SUHAIL ABBAS KHAN VS PUNJAB PROVINCE
1996 P T D (Trib.) 1078
[Income-tax Settlement Commission]
Before Muhammad Mushtaq and Mrs. Safia Ch., Members
No.9442/Application/ITSC/lhr, decided on 09/06/1996.
(a) Income Tax Ordinance (XXXI of 1979)---
----S. 138D(i)---Application for settlement---Maintainability---Condition precedent application for settlement in cases where there is no undisclosed income lies with the Income Tax Settlement Commission before completion of assessment.
(b) Income Tax Ordinance (XXXI of 1979)---
-----Preamble & S. 138B(i)---Income-tax Settlement Commission---History and object of creation---Income-tax Settlement Commission cannot interfere in the assessment proceedings which have not given rise to any dispute between the assessee and the Income-tax Department so far.
Originally the Income Tax Settlement Commission was created to process the application in cases where assessee intended to declare income to the Income Tax Department which had not been declared by him previously. However, subsequently the functions of the Income Tax Settlement Commission were expanded and subsection (2-A) of section 138 was incorporated in the income Tax Ordinance, 1979.
Commission cannot interfere in the assessment proceedings, which have not given rise to any dispute between the assessee and the Income Tax Department so far. No appeal or revision lies against an intended action.

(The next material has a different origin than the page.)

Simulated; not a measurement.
{"formula": "KTi2V3O12", "space_group": "R-3c", "property": "relaxed structure and formation energy", "method": {"name": "r²SCAN", "program": "dft", "known_error": "On oxides and halides in our tests, it missed measured formation enthalpies by 0.07 eV per atom and volumes by 1% on average. Its competing phases and elements may have used any of our builds. Put on one zero, their energies agreed within 0.13 meV per atom in nine of ten, but about one magnetic run in fifty ended in another state."}, "notes": ["A learned potential took the relaxation's first steps, and DFT finished it. No distortion of lower symmetry was looked for, except any that an order of spins or orbitals brings, so the crystal may be unstable against one.", "The hull is built from a list of measured and predicted phases of these elements, in the same method. Most of those were relaxed by a learned potential and then loosely by DFT, which in a few left the potential's cell as it was.", "In our tests the cohesive energies of 22 transition metals missed by 0.4 eV per atom on average, and a compound carries its elements' errors in proportion.", "A label such as O1 counts that element's sites, in the structure's order.", "The formation energy is relative to bcc K, ω-Ti (lower in r²SCAN than its usual form), bcc V and O₂ molecules.", "Our list of phases has no other structure of this formula, so none was compared.", "In our tests on thirteen oxides of pentavalent V, the gap in r²SCAN was from 13% narrower than the measured one to 30% wider, and more often wider."], "structure": {"cell": {"a": 8.931, "c": 23.778}, "sites": [["K", "6b", 0, 0, 0], ["Ti", "12c", 0, 0, 0.1456], ["V", "18e", 0.2808, 0, 0.25], ["O", "36f", 0.0299, 0.1872, 0.9039], ["O", "36f", 0.0429, 0.1955, 0.1925]], "relaxed_in": "r²SCAN", "before_relaxation": {"source": "a guess, made by putting other elements into another crystal's structure, and relaxing or resizing it with learned potentials", "space_group": "R-3c", "cell": {"a": 8.964, "c": 23.825}, "sites": [["K", "6b", 0, 0, 0], ["Ti", "12c", 0, 0, 0.1454], ["V", "18e", 0.2815, 0, 0.25], ["O", "36f", 0.0296, 0.1862, 0.9039], ["O", "36f", 0.0426, 0.1957, 0.1922]]}}, "values": {"formation_energy_eV_per_atom": -2.809, "energy_above_hull_meV_per_atom": 0, "cohesive_energy_eV_per_atom": 6.05, "band_gap_eV": 2.5, "gap_is_direct": false, "least_direct_gap_eV": 2.67, "density_g_per_cm3": 2.91, "volume_Å3_per_atom": 15.21, "magnetic_order": "none", "dimensions_of_bonding": 3, "is_polar": false, "nearest_neighbours_Å": {"V–O": 1.7, "Ti–O": 1.94, "K–O": 2.76}, "neighbours": {"K": "6 O at 2.76 Å", "Ti": "6 O (3 at 1.94 and 3 at 1.95 Å) [TiO₆ octahedron]", "V": "4 O (2 at 1.70 and 2 at 1.71 Å) [VO₄ tetrahedron]", "O1": "1 V at 1.71 Å, 1 Ti at 1.95 Å (V–O–Ti 153°) and 1 K at 2.76 Å", "O2": "1 V at 1.70 Å and 1 Ti at 1.94 Å (V–O–Ti 151°)"}, "shortest_distances_of_other_pairs_Å": {"K–Ti": 3.46, "Ti–V": 3.53, "K–V": 3.8}, "lowest_mixture_of_other_formulas": [{"formula": "K3V5O14", "space_group": "P31m", "share_of_atoms": 0.407, "formation_energy_eV_per_atom": -2.544, "structure_is_from": "the Materials Project"}, {"formula": "TiV2O7", "space_group": "Pa-3", "share_of_atoms": 0.37, "formation_energy_eV_per_atom": -2.75, "structure_is_from": "the Materials Project"}, {"formula": "TiO2", "space_group": "I4_1/amd", "share_of_atoms": 0.222, "formation_energy_eV_per_atom": -3.326, "structure_is_from": "the Materials Project"}], "energy_above_that_mixture_meV_per_atom": -14}, "notes_on_the_results": {"notes": ["Through its 6 O, Ti shares corners with 6 V. Through its 4 O, V shares corners with 4 Ti. That count leaves out K.", "The TiO₂ in the mixture lies 14 meV per atom below its usual form, which is in space group P4_2/mnm (COD 9001681).", "The relaxed crystal is itself among the listed phases, one built by analogy with a form of KTi₂P₃O₁₂.", "No moments survive from a start with parallel spins.", "The band gap is indirect, from Γ to the zone-boundary point k = (0.5, 0, 0.5). The least direct gap lies at a point near k = (0.17, 0.17, 0). Here k is in the reciprocal axes of the conventional cell."]}, "run_times": {"relaxation_and_ground_state": ["The learned potential PET-OMat, first guess at the structure, which DFT may not use (36 atoms): 10 s on 4 vCPUs (AMD EPYC).", "r²SCAN single point (36 atoms, 16 k-points, spin-polarised): 32 s on 4 vCPUs (Intel Xeon).", "r²SCAN single point (36 atoms, 108 k-points): 13 s on 16 vCPUs (Intel Xeon).", "r²SCAN relaxation (36 atoms, 16 k-points, 8 steps): 6 s on 16 vCPUs (AMD EPYC).", "r²SCAN single point with band energies, 2 runs (36 atoms, 16 k-points): 16 s (bands at 29 k-points) and 22 s (bands at 28 k-points) on 16 vCPUs (Intel Xeon).", "Together these used 18 vCPU-minutes."]}}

Similarly no application lies with the Income Tax Settlement Commission against an intended action.
(c) Income Tax Ordinance (XXXI of 1979)---
----S. 138B(i)---Definition of 'case' as used in S.138B(i), Income Tax Ordinance, 1979 is in relation to provisions of S. 138B(i) of the said Ordinance.
(d) Income Tax Ordinance (XXXI of 1979)---
----Ss. 138B(i) & 138C(5)---Both the provisions of Ss. 138B(i) & 138C(5) of the Ordinance are not to be read in isolation.
1993 PTD 637 (Trib.) ref.
(e) Interpretation of statutes---
---- Statute is to be read as a whole and a provision is not to be read in isolation until and unless provided to be otherwise---Provision of a statute has to be construed keeping in view the other relevant provisions.
1993 PTD 637 (Trib.) ref.
(f) Interpretation of statutes-
---- Any interpretation which results in absurdity is not correct interpretation.
1993 PTD 637 (Trib.) ref.
(g) Income Tax Ordinance (XXXI of 1979)---
----S.138C(5)---Income Tax Settlement Commission ---Jurisdiction---Scope--?Provisions of S.138C(5), Income Tax Ordinance, 1979 have not ousted the jurisdiction of the Assessing Officer---Where an application is made to the Income Tax Settlement Commission before completion of assessment, the jurisdiction of Assessing Officer will not cease.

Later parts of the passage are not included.